Leica If "Black" Dial c1951

Tomei Collection


This example is likely a transition model that is more properly called a Red Dial, although  it has a black synchronizer dial, because it has the newer light weight shutter.  The If model was originally designed for scientific and technical photography and replaced the Ic model.  Rogliatti indicates that the If was available from 1952 through 1957 in accord with most sources though production apparently ceased in 1956. The camera shown here has a serial number assigned in 1951 and is among the earliest If's to be produced with the light weight shutter. The color of the dial notwithstanding, it is equipped with the new standard international shutter speeds set in a geometric progression, mathematically more accurately related to a linear progression of film exposure.
 
According to Laney's book (1992), a relatively small production run occurred in 1952 and only 1118 black dial cameras were built, whereas, a total of nearly 16,000 red dial versions were produced through 1958 making the black dial version rather uncommon.  Thus, the black dial with the older shutter speed progression is fairly uncommon today.  On the other hand, Rogliatti (1995) says that the If was introduced in 1951 beginning with an initial batch of 2,200 built with the IIIf black dial shutter. This camera is number 564,288 indicating that it was among the earliest If models built in 1952.   Laney and others also comment that many red dial If's can be found with black painted synch speeds to enhance the value so it is important to note the shutter speeds to authenticate the production date.  Close examination of this camera shutter synch scale reveals that it is black.  However, the speed progression of 25, 50, and 75 indicates that this camera has the newer light weight shutter introduced in 1952.  It may be that the serial number had been assigned in 1951 but the camera was actually built in early 1952 as a Black dial with the light weight shutter.  This is likely since it was among the earliest serial numbers and does not have the Gmbh engraved on top as mandated by German law in mid-1952.

Note: The range-finder has been reversed for display purposes only.  Don't try this at home.

More Leicas

This camera is number 564,288 assigned (but not necessarily built) in 1951.  It would appear to be very early production, one of only about 1100 produced with the black synch speed dial.  However, the shutter speeds reveal that it has the new light weight shutter which was introduced in 1952.

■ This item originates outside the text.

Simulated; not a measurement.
{"formula": "Ga5AlSn", "space_group": "P4/mmm", "property": "plasma frequency and Fermi velocity", "method": {"name": "r²SCAN", "program": "The DFT code and BoltzTraP2 26.3.1", "known_error": "In our tests on 28 metals, its plasma frequencies missed the measured ones by 13% in the median and were mostly too high, most of all in the magnets Fe and FeSn, at 1.7 and 2.6 times the measured."}, "notes": ["BoltzTraP2 interpolated the bands from 2312 irreducible k-points. The sums over the Fermi surface are at 300 K, without spin–orbit coupling. The plasma frequency is Drude's, unscreened. All electrons are taken to have one mean free path λ, which isn't calculated. Correlations that make electrons heavier are left out.", "The remaining notes are on the crystal's structure and ground state.", "r²SCAN puts grey tin, the reference for Sn, about 0.1 eV per atom too far below white tin, the metal (against the real difference in Mehl et al., arXiv:2010.07168). So a metal's formation energy can be about 0.1 eV too high for each Sn atom, as our fit to measured intermetallics also finds, with a wide scatter. That changes its energy above the hull only where elemental Sn is a competing phase."], "values": {"plasma_frequency_eV": 8.65, "rms_fermi_velocity_1e5_m_per_s": 12.5, "resistivity_times_mean_free_path_1e-16_ohm_m2": 8.72, "lowest_plasma_frequency_eV": 8.22, "highest_plasma_frequency_eV": 8.86, "resistivity_times_mean_free_path_along_best_axis_1e-16_ohm_m2": 8.32, "resistivity_times_mean_free_path_along_worst_axis_1e-16_ohm_m2": 9.67}, "structure": {"cell": {"a": 4.135, "c": 8.115}, "sites": [["Ga", "1a", 0, 0, 0], ["Ga", "4i", 0, 0.5, 0.2415], ["Al", "1c", 0.5, 0.5, 0], ["Sn", "1b", 0, 0, 0.5]], "relaxed_in": "r²SCAN", "starting_structure": "a calculated one from the Alexandria database"}, "ground_state": {"method": "r²SCAN", "program": "dft", "energy_above_hull_meV_per_atom": 136, "magnetic_order": "none"}, "notes_on_the_results": {"notes": ["The plasma frequency is 8.86 eV in the ab plane and 8.22 along c, with a root mean square of 8.65. On their own k-mesh, these sums have 0.37 states per eV and atom at the Fermi level.", "The resistivity times λ is 8.32 × 10⁻¹⁶ Ω m² in the ab plane and 9.67 along c, with a harmonic mean of 8.72."]}, "run_times": {"this_property": ["r²SCAN single point with band energies, 2 runs (7 atoms, 300 k-points): 18 s (bands at 65 k-points) and 21 s (bands at 147 k-points) on 4 vCPUs (Intel Xeon).", "r²SCAN single point with band energies, 7 runs (7 atoms, 300 k-points): from 8 s (bands at 320 k-points) to 34 s (bands at 2,312 k-points) on 16 vCPUs (Intel Xeon), summing to 1.7 min.", "BoltzTraP2, band interpolation and Boltzmann transport, 5 runs (7 atoms): from 19 s (6 bands, 147 irreducible k-points) to 71 s (7 bands, 2,312 irreducible k-points) on 4 vCPUs (AMD EPYC), summing to 2.6 min.", "Together these used 41 vCPU-minutes."]}}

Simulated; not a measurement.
{"formula": "K2Rh2NpSe6", "space_group": "C2/m", "property": "Bader charges", "method": {"name": "r²SCAN+rVV10, with Bader's analysis of the density", "program": "our DFT code", "known_error": "In our tests on over 100 crystals, our DFT code's and VASP's mean charges of an element differed by 0.01 e in the median, and by about 0.3 e at most, in perchlorates, where our DFT code's match a calculation with all the electrons."}, "notes": ["A Bader charge is not an oxidation state: in a salt it's usually smaller, and in an alloy it also counts how the atoms share the space.", "Our own script averages the atoms' charges, and gives any maximum of the density on a bond between two like atoms of a non-metal or metalloid to those atoms.", "The values leave out spin–orbit coupling.", "The remaining notes are on the crystal's structure and ground state.", "A partly filled 5f shell has several states in r²SCAN, and a calculation can end in one that is up to 0.1 eV per atom above the lowest, with another gap and another ranking of the magnetic orders.", "The ground state's moments on neptunium are the spins alone, without the orbital moments that spin–orbit coupling brings. The real moments on neptunium, and their order, may be quite different, or they may vanish.", "r²SCAN puts the filled 5f levels of neptunium too high and the empty ones too low, so the real gap may be much wider than r²SCAN's.", "With spin–orbit coupling a gap in r²SCAN+rVV10 is usually too narrow, so it needn't be nearer the real one than the gap without.", "r²SCAN+rVV10 can choose the wrong magnetic order, or give one to a crystal that really has none."], "caution": "The crystal's structure or ground state is in some doubt; see the notes after the results.", "structure": {"cell": {"a": 6.364, "b": 11.247, "c": 8.1, "beta": 103.65}, "sites": [["K", "4g", 0, 0.1554, 0], ["Rh", "4h", 0, 0.3338, 0.5], ["Np", "2c", 0, 0, 0.5], ["Se", "4i", 0.3152, 0, 0.3079], ["Se", "8j", 0.2395, 0.1841, 0.6888]], "relaxed_in": "r²SCAN+rVV10", "starting_structure": "a calculated one from the Alexandria database"}, "values": {"mean_charges_e": {"K": 0.8, "Rh": 0.35, "Np": 1.83, "Se": -0.69}, "mean_basin_volumes_Å3": {"K": 22.1, "Rh": 15.5, "Np": 19.9, "Se": 30.5}}, "ground_state": {"method": "r²SCAN+rVV10", "program": "our DFT code", "energy_above_hull_meV_per_atom": 31, "magnetic_order": "antiferromagnetic"}, "notes_on_the_results": {"notes": ["The remaining notes are on the crystal's structure and ground state.", "The ground state's band edges weren't searched for again with spin–orbit coupling, so its gap with that may be too wide."]}, "run_times": {"this_property": ["Our DFT code, r²SCAN+rVV10 single point with Bader charges (22 atoms, 72 k-points, spin-polarised): 1.8 min on 16 vCPUs (Intel Xeon)."]}}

Mounted is the Summaron 3.5cm f/3.5 lens #1,107,403 produced in 1953. It has a minimum focusing distance of 1M and minimum aperture of f/22. Over 80,000 were made from 1946 through 1960.

Which is more important, dial color of shutter? 

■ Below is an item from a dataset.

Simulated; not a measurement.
{"formula": "RbLi3Te2", "space_group": "C2/m", "property": "band gap", "method": {"name": "HSE06, without phonons or spin–orbit coupling, but for the values that name the coupling", "program": "dft", "known_error": "In our tests on 150 semiconductors to which it gave 1 to 4 eV, HSE06 missed the measured gap by 0.3 eV on average, and was up to about 1 eV too narrow in ionic ones."}, "notes": ["HSE06's band edges were sought on its k-mesh, at points where the ground state's bands lie at or near their edges, and where its own levels pointed to a narrower gap. So a place that symmetry doesn't fix is usually taken from those bands, and is only rough.", "The change that spin–orbit coupling makes to the gap is from HSE06 made self-consistent with it.", "In our tests on 16 gaps under 4 eV, HSE06 with the coupling was 0.2 eV narrower than measured on average, and it can be 1 eV narrower in an ionic crystal.", "Coordinates of k are in the reciprocal axes of the conventional cell."], "values": {"band_gap_eV": 3.21, "gap_type": "indirect", "valence_top_at": "near k = (0, 0.06, 0)", "conduction_bottom_at": "near k = (1, 0.43, 0)", "least_direct_gap_eV": 3.29, "least_direct_gap_at": "Γ", "band_gap_with_spin_orbit_eV": 3.02, "least_direct_gap_with_spin_orbit_eV": 3.1}, "structure": {"cell": {"a": 17.888, "b": 4.656, "c": 8.915, "beta": 114.41}, "sites": [["Rb", "4i", 0.1302, 0, 0.0418], ["Li", "4i", 0.0657, 0, 0.401], ["Li", "4i", 0.3091, 0, 0.5333], ["Li", "4i", 0.4031, 0, 0.3653], ["Te", "4i", 0.2016, 0, 0.6826], ["Te", "4i", 0.4761, 0, 0.7427]], "relaxed_in": "r²SCAN+rVV10", "starting_structure": "a calculated one, made by putting other elements into a structure from the Materials Project or the Crystallography Open Database and relaxing it with the learned potential PET-OMat"}, "ground_state": {"method": "r²SCAN+rVV10", "program": "dft", "energy_above_hull_meV_per_atom": 39, "band_gap_eV": 2.89, "band_gap_with_spin_orbit_eV": 2.73, "magnetic_order": "none"}, "run_times": {"this_property": ["HSE06 single point with band energies, 2 runs (12 atoms): 12 s (15 k-points, bands at 2 k-points) and 28 s (36 k-points, bands at 9 k-points) on 16 vCPUs (Intel Xeon).", "HSE06+SOC single point with band energies (12 atoms, 15 k-points, bands at 2 k-points): 1.8 min on 16 vCPUs (Intel Xeon).", "Together these used 39 vCPU-minutes."]}}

Some transition IIIf's are known to have the black dial as well as the new shutter, so strictly speaking, the dial color is ultimately less important than whether it has the newer shutter design.  Note that the top plate does not have the Gmbh which was mandated by Germany about June 1952.  Therefore, this appears to be a transition model with a black dial top plate with a serial number originally assigned in 1951.  Since the shutter synchronization mechanism was the same for both black and red dial version, this example may more properly be considered a red dial.  It is not known how many true Black Dial versions with the older shutter were actually built.  However, Ghester Sartorius indicates that the last true Black Dial was serial number 564,200 which would indicate that this example is in the very first batch of Red Dial versions with the light weight shutter although he dates these to 1951.

This model replaced the earlier Ic and did not have either a viewfinder or rangefinder.  It was intended for scientific work.  It had the new fully synchronized shutter.